Although the English political system had been expanded and elaborated after two revolutions and a century of empire, it had not modified its basic principles since the days of Henry VIII. It was still dominated by the personal patronage of powerful aristocrats, who not only sat in the House of Lords, but could virtually name their friends and relatives to the House of Commons, through their control of county seats and local constitutencies, or “boroughs.” There was no rhyme or reason for deciding who could vote, or where: although the numbers of voters had grown substantially over the eighteenth century, they still represented a tiny minority of adult male Englishmen and Welshmen, barely one in eight—and an even tinier minority of Scotsmen, scarcely one in twenty.
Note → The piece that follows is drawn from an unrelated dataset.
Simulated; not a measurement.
{"formula": "MnPtSb", "space_group": "F-43m", "property": "phonon-limited electrical resistivity", "method": {"name": "Harmonic phonons and their coupling to each spin's electrons by linear response in PBEsol, without spin–orbit coupling, and then the Boltzmann equation with the spins held in the ground state's order, whose result our own script scales to the converged plasma energies", "program": "dft", "known_error": "It leaves out magnons and disorder of the spins, and in our tests it gave 0.24 to 0.79 times the measured resistivities of seven magnets that are ordered at 300 K, and Fe's current a polarisation of 21%, against 77% measured in a film (arXiv:2412.20531)."}, "notes": ["The mesh of phonons stands for a supercell 13 Å wide.", "The current is shared between the spins by Ziman's formula, as if only phonons scattered, and no collision flipped a spin.", "Magnons and disorder of the spins are left out. They add to the resistivity and mix the two spins' currents, the more so the nearer the ordering temperature is, which isn't calculated here. Spin–orbit coupling, which mixes the spins, is left out too, and may matter with Pt.", "A magnet's phonons are interpolated plainly, with no correction from the mesh for the Fermi surface, which can put λ a fifth or more off.", "These numbers are for spins that are held in order, which can itself make directions differ. If the real crystal orders only below 300 K, or not at all, then at 300 K its current isn't polarised, and any disordered moments may scatter more than the phonons do.", "It's in PBEsol since the DFT code's linear response in r²SCAN doesn't take magnets.", "The remaining notes are on the crystal's structure and ground state.", "r²SCAN can give a metal moments that are too large, or that the real one lacks, and can choose the wrong order.", "r²SCAN's large moments on Mn made several metals' volumes over 5% too large in our tests."], "caution": "Some of these results are doubtful; see the notes after them.", "structure": {"cell": {"a": 6.213}, "sites": [["Mn", "4a", 0, 0, 0], ["Pt", "4c", 0.25, 0.25, 0.25], ["Sb", "4b", 0.5, 0.5, 0.5]], "relaxed_in": "r²SCAN", "starting_structure": "a measured one from the Crystallography Open Database"}, "values": {"resistivity_300K_microohm_cm": 15, "current_weighted_mean_free_path_300K_nm": null, "currents_spin_polarisation_towards_the_majority_percent": 100, "carriers_by_spin": {"majority": {"plasma_energy_eV": 4.8, "states_at_fermi_level_per_eV_per_atom": 0.25, "electron_phonon_coupling_lambda": 0.31, "transport_electron_phonon_coupling": 0.31}, "minority": {"has_next_to_no_states_at_fermi_level": true}}}, "measured": ["The measured Curie temperature is 560 K, by SQUID magnetometry, on a single crystal (Singh et al., Advanced Science, 2024)."], "ground_state": {"method": "r²SCAN", "program": "dft", "energy_above_hull_meV_per_atom": 0, "magnetic_order": "ferromagnetic"}, "notes_on_the_results": {"notes": ["The values aren't for the structure given, but for the one to which it relaxes again in PBEsol, where its volume is 3.4% smaller. The moments within its atoms' spheres are 8% below the ground state's, and its net moment is 4.00 μB per formula unit, against the ground state's 4.16.", "The mean free path, weighted by the current, comes out at 6137 nm, far over the 11.1 that λ_tr and the carriers' speeds give, so it isn't among the values. A few carriers with next to nowhere to scatter to probably swamp its mean, and may make the resistivity too low.", "Any mean free path isn't scaled to the converged plasma energies, and its convergence wasn't checked. With an eighth of the points on the mesh for the Fermi surface, the resistivity differs by 4%. For any spin that carries much of the current, the full mesh's density of states is within 3% of the converged one. The phonons' own mesh wasn't refined. The phonons were calculated directly at none of the wavevectors that would double the primitive cell, so an instability there could be missed.", "The remaining notes are on the crystal's structure and ground state.", "Learned potentials relaxed some other structures of this formula and put them higher, and DFT didn't calculate them, so one may still be lower."]}, "run_times": {"this_property": ["PBEsol single point (3 atoms, 6×6×6 k-mesh, spin-polarised): 5 s on 4 vCPUs (AMD EPYC).", "PBEsol relaxation, 2 runs (3 atoms, spin-polarised): 9 s (9×9×9 k-mesh, 5 steps) and 13 s (15×15×15 k-mesh, 4 steps) on 4 vCPUs (AMD EPYC).", "PBEsol DFPT electron–phonon coupling with its ground state and Boltzmann resistivity (3 atoms, 9×9×9 k-mesh, 3×3×3 q-mesh, 22×22×22 fine k- and q-mesh, spin-polarised): 4.4 min on 16 vCPUs (AMD EPYC).", "Together these used 73 vCPU-minutes."]}}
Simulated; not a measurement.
{"formula": "NaBa4Pu3O12", "space_group": "C2/m", "property": "relaxed structure and formation energy", "method": {"name": "r²SCAN+U (U = 1 eV on Pu)", "program": "dft", "known_error": "On 18 oxides and halides of Np and Pu in our tests, each left out of the fit of its elements' energies, it missed measured formation enthalpies by 0.04 eV per atom on average, but, partly against estimated enthalpies, it put some halides 0.05 to 0.27 too low."}, "notes": ["A learned potential took the relaxation's first steps, and DFT finished it. No distortion of lower symmetry was looked for, except any that an order of spins or orbitals brings, so the crystal may be unstable against one.", "The values with spin–orbit coupling rest on a further run, with no atom moved and the spins started along c. All the others leave it out.", "The hull is built from a list of measured and predicted phases of these elements, in the same method. Most of those were relaxed by a learned potential and then loosely by DFT, which in a few left the potential's cell as it was.", "The energies of the metals with a U, and of O₂, F₂ and Cl₂, each have a shift that is fitted to measured formation enthalpies.", "The density takes Pu's mass number as 244.", "A label such as Ba1 counts that element's sites, in the structure's order.", "The formation energy is relative to bcc Na, bcc Ba, Pu's fitted energy and O₂'s fitted energy.", "The moments on plutonium are the spins alone, without the orbital moment, which opposes the spin and is usually as large or larger. The real moments on plutonium, and their order, may be quite different, or they may vanish.", "Plutonium has no stable isotope, so this crystal is radioactive.", "The formation energy isn't corrected for spin–orbit coupling.", "In our tests on NpO₂ and PuO₂, the gap in r²SCAN+U was 0.9 to 1.4 eV too narrow (against the measured gaps in McCleskey et al., J. Appl. Phys. 113, 013515, 2013).", "r²SCAN+U can choose the wrong magnetic order, or give one to a crystal that really has none."], "caution": "Some of these results are doubtful; see the notes after them.", "structure": {"cell": {"a": 8.677, "b": 12.351, "c": 7.516, "beta": 125.08}, "sites": [["Na", "2a", 0, 0, 0], ["Ba", "2c", 0, 0, 0.5], ["Ba", "2d", 0, 0.5, 0.5], ["Ba", "4e", 0.25, 0.25, 0], ["Pu", "2b", 0, 0.5, 0], ["Pu", "4f", 0.25, 0.25, 0.5], ["O", "4h", 0, 0.2165, 0.5], ["O", "4i", 0.244, 0, 0.9401], ["O", "8j", 0.0826, 0.373, 0.2455], ["O", "8j", 0.1666, 0.1379, 0.2712]], "relaxed_in": "r²SCAN+U (U = 1 eV on Pu)", "before_relaxation": {"source": "a calculated one from the Alexandria database", "space_group": "Im-3m", "cell": {"a": 8.751}, "sites": [["Na", "2a", 0, 0, 0], ["Ba", "8c", 0.25, 0.25, 0.25], ["Pu", "6b", 0, 0.5, 0.5], ["O", "12d", 0.25, 0, 0.5], ["O", "12e", 0.2706, 0, 0]]}}, "values": {"formation_energy_eV_per_atom": -3.105, "energy_above_hull_meV_per_atom": 0, "band_gap_eV": 1.47, "gap_is_direct": false, "least_direct_gap_eV": 1.56, "density_g_per_cm3": 7.54, "volume_Å3_per_atom": 16.48, "magnetic_order": "ferrimagnetic", "kind_of_order_is_decided_in_this_method": false, "net_moment_μB_per_formula_unit": 3.0, "band_gap_with_spin_orbit_eV": 1.56, "dimensions_of_bonding": 3, "is_polar": false, "nearest_neighbours_Å": {"Pu–O": 1.99, "Na–O": 2.4, "Ba–O": 2.67}, "neighbours": {"Na": "6 O at 2.40 Å [NaO₆ octahedron]", "Ba1": "12 O (4 at 2.67 to 2.72 and 8 at 3.29 to 3.36 Å) [distorted BaO₁₂ cuboctahedron]", "Ba2": "12 O (8 at 2.87 to 2.92 and 4 at 3.45 to 3.50 Å) [distorted BaO₁₂ cuboctahedron]", "Ba3": "12 O at 2.81 to 3.30 Å", "Pu1 and Pu2": "6 O at 1.99 to 2.21 Å [PuO₆ octahedron, uneven bonds]", "O1": "2 Pu at 2.21 Å (158° apart) and 3 Ba (1 at 2.67 and 2 at 3.10 Å)", "O2": "1 Pu at 2.00 Å, 1 Na at 2.40 Å and 4 Ba (1 at 2.72, 2 at 3.12 and 1 at 3.45 Å)", "O3": "2 Pu at 2.20 and 2.21 Å (162° apart) and 4 Ba (2 at 2.81 to 2.87 and 2 at 3.30 to 3.36 Å)", "O4": "1 Pu at 1.99 Å, 1 Na at 2.40 Å and 4 Ba at 2.88 to 3.29 Å"}, "shortest_distances_of_other_pairs_Å": {"Na–Ba": 3.76, "Ba–Pu": 3.76}, "lowest_mixture_of_other_formulas": [{"formula": "BaPuO3", "space_group": "Pnma", "share_of_atoms": 0.5, "formation_energy_eV_per_atom": -3.381, "structure_is_from": "the Materials Project"}, {"formula": "NaBa2PuO6", "space_group": "P2_1/c", "share_of_atoms": 0.5, "formation_energy_eV_per_atom": -2.785, "structure_is_from": "Alexandria"}], "energy_above_that_mixture_meV_per_atom": -22}, "notes_on_the_results": {"notes": ["The crystal's relaxation moved far from the starting structure.", "The crystal's relaxation began in space group Im-3m with 20 atoms in the primitive cell, and didn't keep that symmetry.", "Through its 6 O, Na shares faces with 8 Ba, and corners with 6 Pu. Through its 12 O, each Ba shares faces with 2 Na, 6 Ba and 6 Pu, and corners with 12 Ba. Through its 6 O, each Pu shares faces with 8 Ba, and corners with 2 Na and 4 Pu (Pu–O–Pu 158 to 162°).", "Another structure of this formula, one from Alexandria in space group Im-3m, lies 16 meV per atom above the crystal.", "The magnetic order is undecided, since most of the net moment is that of Pu spins, alone or in chains or layers, on which the other spins' couplings largely cancel, and no order was obtained that differs only in that these alternate.", "The pattern of the opposed spins is in doubt, since the order that was lowest in rougher runs seems to lack a change of structure by which the ground state gained.", "Occupations of the f shells' natural orbitals, out of 1 for each spin, with U = 1 eV on Pu: Pu2, majority 0.99 × 2, 0.98, 0.50, 0.26, 0.23, 0.10 and minority 0.28, 0.17, 0.16, 0.09, 0.07, 0.05, 0.00; Pu1, majority 0.99 × 2, 0.98, 0.49, 0.25, 0.23, 0.09 and minority 0.28, 0.17, 0.16, 0.10, 0.07, 0.06, 0.00. These 5f orbitals are found without spin–orbit coupling, which would mix them, so the real states are combinations of them.", "The electrons with a U may settle in several states, and this is the lowest that a search found in this cell. The orbitals with a U have less symmetry than the starting structure, and the atoms were free to follow. An order of f orbitals can distort a crystal far more here than it really does.", "The band gap is indirect, from Γ to the zone-boundary point k = (0, 1, 0.5). Both edges of the gap belong to the majority spin. The least direct gap within one spin lies at Γ. Here k is in the reciprocal axes of the conventional cell."]}, "run_times": {"relaxation_and_ground_state": ["The learned potential PET-OMat, first guess at the structure, which DFT may not use (20 atoms): 7 s on 4 vCPUs (AMD EPYC).", "r²SCAN+U single point, 21 runs: from 23 s to 4.2 min (both of those: 20 atoms, 3×3×3 k-mesh, spin-polarised) on 4 vCPUs (Intel Xeon), summing to 39 min.", "r²SCAN+U single point, 17 runs (spin-polarised): from 22 s (20 atoms, 40 k-points, light settings) to 2.6 min (20 atoms, 108 k-points) on 16 vCPUs, summing to 22 min.", "r²SCAN+U search for the lowest filling of the orbitals, 4 runs (20 atoms, spin-polarised, light settings): from 1.8 min to 11 min (both of those: 8 k-points) on 4 vCPUs (Intel Xeon), summing to 27 min.", "r²SCAN+U relaxation (20 atoms, 3×3×3 k-mesh, spin-polarised, 6 steps): 3.4 min on 4 vCPUs (Intel Xeon).", "r²SCAN+U relaxation, 8 runs (spin-polarised): from 52 s (20 atoms, 3×3×3 k-mesh, 6 steps) to 18 min (20 atoms, 108 k-points, 15 steps) on 16 vCPUs (Intel Xeon), summing to 41 min.", "r²SCAN+U single point with band energies, 4 runs (20 atoms, spin-polarised): from 41 s (3×3×3 k-mesh, bands at 16 k-points) to 3.1 min (108 k-points, bands at 86 k-points) on 16 vCPUs (Intel Xeon), summing to 7.2 min.", "r²SCAN+U+SOC single point with band energies (20 atoms, 3×3×3 k-mesh, bands at 16 k-points): 5.3 min on 16 vCPUs (Intel Xeon).", "Together these used 25 vCPU-hours."]}}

Even more seriously, it remained fixed in a feudal, premercantile mindset. The big agricultural counties, and their landlords, dominated Parliament. Britain’s urban population found itself virtually frozen out, especially the new industrial cities. One of Brougham’s followers, Thomas Macaulay, pointed out that northern London, “a city superior in size and in population to the capitals of many kingdoms,” was totally unrepresented. “It is needless to speak of Manchester, Birmingham, Leeds, Sheffield, with no representation,” he added, “or of Edinburgh or Glasgow, with a mock representation.” This was not government by property, as its defenders claimed, but government “by certain detached portions and fragments of property . . . on no rational principle whatever.” The issue was, Macaulay concluded, “not whether the constitution was better formerly, but whether we can make it better now.”